The inaugural meeting of the Senate Tea Party Caucus brought a few dozen activists -- a turnout likely dimmed by the previous night's snowstorm -- and only a handful of senators to a hearing room in a Senate office building. But it was a sign, according to caucus leader and freshman Sen. Rand Paul, R-Ky., that the tea party is "co-opting Washington."
Sen. Pat Toomey, R-Pa., spoke to the gathering but did not officially join with the caucus -- which counts freshman Mike Lee, R-Utah, and Sen. Jim DeMint, R-S.C., among its co-founders -- displaying the balancing act he faces in representing a moderate state while acknowledging the conservative forces that swept him into office.

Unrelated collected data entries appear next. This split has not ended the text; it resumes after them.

A fitted model's guesses (not calculations)

ML-r2SCAN+U shifted to the HSE06 gap predicts that Sr6Ga3Co4P3O24 (P-6m2, hexagonal) has a direct absorption coefficient at 589 nm of 0.0 per μm. ML-r2SCAN+rVV10 shifted to the HSE06 gap predicts that SrSbO2Br (P21/m) has a direct absorption coefficient at 589 nm of 0.0 per μm. ML-r2SCAN shifted to the HSE06 gap predicts that Cs2K2Rb2YInF12 (P-1, triclinic) has a direct absorption coefficient at 589 nm of 0.0 per μm. ML-r2SCAN+rVV10 shifted to the HSE06 gap gives Sr3CaBr8 (R-3m) a direct absorption coefficient at 589 nm of 0.0 per μm.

compound	space group	case	theory	result
orthorhombic Ra10Ni5O19	Immm, #71	neutral oxygen vacancy, in the oxygen-rich limit	ML-r²SCAN	formation enthalpy 0.43 eV
zirconium in hexagonal close-packed cobalt at 450 K	-	-	ML-r²SCAN	grain-boundary segregation free energy ΔG_seg -0.91 eV
Cu2ZnGeTe4 (100)/SiSn (100) (Fm-3m) heterostructure	-	-	ML-r2SCAN+rVV10 with HSE06 band edges	valence-band offset (Cu2ZnGeTe4 minus SiSn) 0.07 eV
In2Ti3Se6	P-1	(01-1) surface	ML-RPBE	DFT-RPBE adsorption energy E_ads of C 4.01 eV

Learned estimates of DFT results for materials that may not exist (not calculations)

[ML-r2SCAN] Na2SnSe3(011) slab (P-1, triclinic): IP = 5.44 eV
[ML-r2SCAN+U] NiW2O6 (C2/m, monoclinic): valence-band hole effective mass = 3.7 m₀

Approximate values from a learned model for known or invented materials

According to ML-r²SCAN, amorphous Ni₆₇Ti₃₀Si₃ alloy (remark: a learned potential made the glass) has a mass density of 7.45 g/cm3.
At the ML-r²SCAN+rVV10 level, a-Hf₈Se₉₂ (remark: a learned potential made the glass) shows a mass density of 4.56 g/cm3.
According to ML-r²SCAN+rVV10, amorphous Zr64Si29Ba7 oxide (remark: a learned potential made the glass) has a mass density of 4.55 g/cm3.
According to ML-r²SCAN+rVV10, a-Al₀.₇₈Si₀.₂₂O₀.₉₂₆N₀.₄₅₆ (remark: a learned potential made the glass) has a mass density of 3.05 g/cm3.
At the ML-r²SCAN+rVV10 level, amorphous Si95La5 oxynitride with 35% N (remark: a learned potential made the glass) shows a mass density of 2.82 g/cm3.
According to ML-r²SCAN+rVV10, amorphous 64.8La₂O₃-25.7P₂O₅-9.5ZrO₂ (mol%) (remark: a learned potential made the glass) has a mass density of 5.45 g/cm3.
At the ML-r²SCAN+rVV10 level, amorphous 38HfO₂-35ZrO₂-27ZnO (mol%) (remark: a learned potential made the glass) shows a mass density of 7.22 g/cm3.
At the ML-r²SCAN+rVV10 level, a-Si₀.₅₉Ca₀.₁₇B₀.₁₃La₀.₁₁O₁.₁₂N₀.₃₉₃ (remark: a learned potential made the glass) shows a mass density of 3.14 g/cm3.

Output of a DFT surrogate for known or invented materials (not first-principles results)

Task: estimate the ML-r2SCAN result for the erbium aluminum germanide ErAlGe (Cmcm, no. 63).
Answer: incompressibility 90 GPa

Q: What does ML-r2SCAN+U give for the yttrium iron scandium oxide YFeSc$_{2}$O$_{6}$ (Ibca, no. 73)?
A: The incompressibility is 171 GPa.

Q: What does ML-r2SCAN give for AgGa$_{3}$As$_{2}$Te$_{2}$ (P-4m2, no. 115)?
A: The incompressibility is 57 GPa.

Q: What does ML-r2SCAN give for TeV$_{4}$Ru$_{5}$ (P4/mmm, no. 123)?
A: The incompressibility is 210 GPa.

Task: estimate the ML-r2SCAN+U+rVV10 result for the aluminum chromium tin oxide AlCrSnO$_{6}$ (P4$_{2}$nm, no. 102).
Answer: incompressibility 224 GPa

Task: estimate the ML-r2SCAN result for Ti$_{5}$TeO$_{12}$ (P4$_{2}$/nmc, no. 137).
Answer: incompressibility 189 GPa

Task: estimate the ML-r2SCAN result for the tantalum titanium manganese carbide Ta$_{2}$Ti$_{3}$Mn$_{2}$C$_{5}$ (Amm2, no. 38).
Answer: incompressibility 213 GPa

Q: What does ML-r2SCAN give for Ti2Al2Gd4Cd2LiKO16 (Cmm2, no. 35)?
A: The incompressibility is 131 GPa.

Mr. Toomey spoke to the group about his first bill, a measure designed to give deficit-minded Republicans additional leverage in negotiations about raising the "debt ceiling" -- or the maximum federal debt allowed by Congress. The government is scheduled to exceed that cap sometime this spring, and Mr. Toomey and other Republicans don't want to vote to raise it without extracting serious concessions on spending cuts and starting the process to long-term debt reduction.
Democrats claim the GOP is trying to play chicken with a federal default. But Mr. Toomey called such talk "factually untrue," and is seeking to codify that with a bill that would require the Treasury to put debt-service payments before other spending if the ceiling is not raised.
"I'm not advocating that we refuse under all circumstances to raise the debt ceiling," Mr. Toomey said. "In fact, I think if we can get a balanced budget [constitutional] amendment, if we can get the spending cuts we need, then that is a tremendous accomplishment, and we should try to get that done. But we should take off the table the false argument that failure to immediately raise the debt ceiling would result in a default on our debt."